Barbour, who is a potential 2012 Republican candidate for president, said world leaders should be judged by their success in responding to Iran's nuclear program and what he called Iran's support for terrorism and efforts to destabilize other governments.
The governor received a warm ovation at a prestigious Israeli security conference, where Iran and its nuclear program were a main subject.
Barbour said American policymakers tend to fall into one of two camps regarding America's alliance with Israel: those who see it as costly and problematic, and those who, like Barbour, consider it a strategic partnership.
"Israel is the Holy Land of democratic faith," Barbour said. "We're with you, and we're glad you're with us."
It was Barbour's only public appearance during his 5-day trip to Israel, hosted by the Republican Jewish Coalition. His visit followed recent trips to Israel by two former Republican governors also considering presidential runs: Mike Huckabee of Arkansas and Mitt Romney of Massachusetts.
Barbour met with Prime Minister Benjamin Netanyahu and inspected the Leviathan natural gas field discovered last year off Israel's coast. The huge field being explored by Houston-based Noble Energy has raised hopes that Israel could shed its dependence on foreign sources to meet its energy needs.

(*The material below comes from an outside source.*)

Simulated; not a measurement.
{"formula": "CuAlGeS4", "space_group": "I-4", "property": "point defect", "of": {"defect": "Ge on Al's site"}, "method": {"name": "HSE06 supercell at one k-point, with the atoms held where r²SCAN left them after a search in PBEsol, and corrected for its size", "program": "VASP 6.6.1, with our DFT code for the band gap and the permittivities, and pydefect 0.10.1 for the correction"}, "notes": ["Charges from +1 to −1 were calculated, in a supercell of 56 atoms whose images lie 10.7 Å apart. There, at one mean-value k-point, away from Γ, VASP relaxed ten defect structures with PBEsol, and then, with r²SCAN, the best at each charge that the defect held. A relaxation stops, often at its first step in the second functional, once it is predicted to gain under 4 meV more in the first or 8 meV in the second, and that gain is counted. One that runs out of steps may have up to 50 meV left. The size correction (after Kumagai and Oba) uses a static permittivity of 7.8 to 9.2 by axis.", "Only the nearest neighbours are listed, so longer bonds may be left out.", "The remaining notes are on the crystal's structure and ground state.", "r²SCAN puts Cu's and Ag's filled d levels too high, so such a compound's gap is typically 0.6 to 1.1 eV too narrow, and can close."], "caution": "Some of these results are doubtful; see the notes after them.", "values": {"host_band_gap_eV": 2.97, "stable_charges": [1, 0, -1], "transition_levels": [{"charges": "+1/0", "above_valence_band_eV": 2.06, "below_conduction_band_eV": 0.91}, {"charges": "0/-1", "above_valence_band_eV": 2.13, "below_conduction_band_eV": 0.84}]}, "structure": {"cell": {"a": 5.338, "c": 10.031}, "sites": [["Cu", "2a", 0, 0, 0], ["Al", "2b", 0, 0, 0.5], ["Ge", "2c", 0, 0.5, 0.25], ["S", "8g", 0.2452, 0.2498, 0.3719]], "relaxed_in": "r²SCAN", "starting_structure": "a calculated one, made by putting other elements into a structure from the Materials Project or the Crystallography Open Database and relaxing it with the learned potential PET-OMat"}, "ground_state": {"method": "r²SCAN", "program": "our DFT code", "energy_above_hull_meV_per_atom": 0, "magnetic_order": "none"}, "notes_on_the_results": {"notes": ["VASP then ran HSE06 on three of the defect's structures and on the perfect cell, with the atoms held. Those are the states that were stable in r²SCAN or might become so, and the hybrid hasn't tested any other charge. The valence-band top is the perfect cell's highest level, moved by r²SCAN's step from its k-point to the true top, and the gap of 3.0 eV is HSE06's by our DFT code.", "As the Fermi level rises through the gap, the defect's charge goes from +1 to 0, then −1. (+1/0) lies 2.06 eV above the valence-band top and 0.91 eV below the conduction-band bottom. (0/−1) lies 2.13 eV above the valence-band top and 0.84 eV below the conduction-band bottom.", "Counting from the valence-band top, the study from r²SCAN's energies, in the same gap, has (+1/0) at 1.99 eV; (0/−1) at 2.17 eV.", "At a charge of +1, it has 4 S at 2.27 Å, where Al had 4 S at 2.27 Å. At a charge of 0, with one unpaired electron and 84% of the atoms' spin on one Ge and four S, it has 4 S at 2.42 Å, where Al had 4 S at 2.27 Å. At a charge of −1, it has 4 S at 2.49 to 2.61 Å, where Al had 4 S at 2.27 Å, and lies 0.4 Å off the site.", "The charge 0 is stable by only 0.03 eV, which is within this method's error, so it may not be stable at all. HSE06 often makes so wide a gap too narrow, by a few tenths of an eV or, in the widest, by over 2 eV, so levels may lie further from one edge or both than is given, and one just inside the true gap may be missed."], "on_the_method": {"known_error": "This sort of defect wasn't checked systematically, but donors' levels deeper than 0.1 eV were 0.3 eV from measured ones on average, and anion vacancies' 0.5 eV."}}, "run_times": {"this_property": ["Our DFT code, r²SCAN single point (7 atoms, 75 k-points): 5 s on 4 vCPUs (AMD EPYC).", "Our DFT code, HSE06 single point with band energies (7 atoms, 75 k-points, bands at 5 k-points): 46 s on 16 vCPUs (AMD EPYC).", "Our DFT code, r²SCAN single point with band energies (7 atoms, 128 k-points, bands at 4 k-points): 8 s on 4 vCPUs (Intel Xeon).", "Our DFT code, r²SCAN DFPT Γ-point phonons, permittivity and Born charges with their ground state (7 atoms, 5×5×5 k-mesh, further k-points of its own for the field's response): 20 s on 16 vCPUs (AMD EPYC).", "pydefect, finite-size charge corrections, 11 runs: 2 to 3 s each on 4 vCPUs (AMD EPYC), summing to 24 s.", "Its runs, timed or not, include those on the perfect crystal, and the semilocal search for the defect's structures."]}}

Barbour likened the gas discovery to a "second declaration of independence" for the Jewish state.
Barbour's state is an energy producer and was heavily affected by last year's BP oil spill. He claimed it has left surprisingly little residual damage.
Barbour said the Obama administration's moratorium on drilling in the Gulf of Mexico, imposed after the catastrophic leak from a drilling rig, "is inflicting a disaster on America."